How we cite our quotes: (Chapter.Paragraph) We used the edition found on Project Gutenberg, translated by Olesch, Dreher, Coulter, Langer, and Chaichenets

Quote #4

When the day began, Siddhartha asked his host, the ferryman, to get him across the river. The ferryman got him across the river on his bamboo-raft, the wide water shimmered reddishly in the light of the morning.

"This is a beautiful river," he said to his companion.

"Yes," said the ferryman, "a very beautiful river, I love it more than anything. Often I have listened to it, often I have looked into its eyes, and always I have learned from it. Much can be learned from a river." (5.5-7)

Vasudeva appreciates the river as a source of understanding.

Quote #5

Before the city, in a beautifully fenced grove, the traveler came across a small group of servants, both male and female, carrying baskets. In their midst, carried by four servants in an ornamental sedan-chair, sat a woman, the mistress, on red pillows under a colorful canopy. Siddhartha stopped at the entrance to the pleasure-garden and watched the parade, saw the servants, the maids, the baskets, saw the sedan-chair and saw the lady in it. Under black hair, which made to tower high on her head, he saw a very fair, very delicate, very smart face, a brightly red mouth, like a freshly cracked fig, eyebrows which were well tended and painted in a high arch, smart and watchful dark eyes, a clear, tall neck rising from a green and golden garment, resting fair hands, long and thin, with wide golden bracelets over the wrists. (5.16)

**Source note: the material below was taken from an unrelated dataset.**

Surrogate-model predictions

A complex of magnesium at a zirconium site and an oxygen atom at an interstitial site in baddeleyite (ZrO2) was studied in ML-HSE06 (remark: shallow levels aren't counted), where its transition level below conduction band (+1/0) equals 4.21 eV. The O_i defect next to one Y atom in place of a host Ga atom in wurtzite GaN was studied in ML-predicted HSE06 (remark: shallow levels aren't counted), where its CBM-referenced depth of ε(+1/0) equals 2.83 eV. Within ML-estimated HSE06, a complex of substitutional Li on the Hf sublattice and Sn replacing a Hf atom in monoclinic HfO2 (remark: shallow levels aren't counted) is found to have a ε(-3/-5) measured down from the conduction band edge of 0.65 eV. Within ML-HSE06, Cd on the Al site paired with a La_Al substitution in α-Al2O3 (remark: shallow levels aren't counted) is found to have a +1/0 thermodynamic level below the CBM of 7.36 eV. A single Be interstitial as a nearest neighbour of a single Pt atom replacing Si in 4H-SiC (P63mc) was studied in surrogate HSE06 (remark: shallow levels aren't counted), where its charge transition level (+2/+1) below the conduction band minimum equals 2.87 eV. The Nb_Ti-S_O complex in anatase TiO2 (I41/amd) was studied in surrogate HSE06 (remark: shallow levels aren't counted), where its E_C − ε(+5/+3) equals 1.71 eV. Within surrogate HSE06, Be on the La site paired with Ge in place of one La atom in hexagonal La2O3 (P-3m1) (remark: shallow levels aren't counted) is found to have a CBM-referenced depth of ε(+3/+2) of 4.93 eV.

As he enters the town, Siddhartha’s focus on the beauty of his natural surroundings shifts to focus on the beauty of Kamala.

Quote #6

Siddhartha walked through the forest, was already far from the city, and knew nothing but that one thing, that there was no going back for him, that this life, as he had lived it for many years until now, was over and done away with, and that he had tasted all of it, sucked everything out of it until he was disgusted with it. Dead was the singing bird, he had dreamt of. Dead was the bird in his heart. Deeply, he had been entangled in Samsara, he had sucked up disgust and death from all sides into his body, like a sponge sucks up water until it is full. And full he was, full of the feeling of been sick of it, full of misery, full of death, there was nothing left in this world which could have attracted him, given him joy, given him comfort. (8.1)

Siddhartha feels that the songbird inside him, symbolic of his spiritual voice and of the natural world, is dead.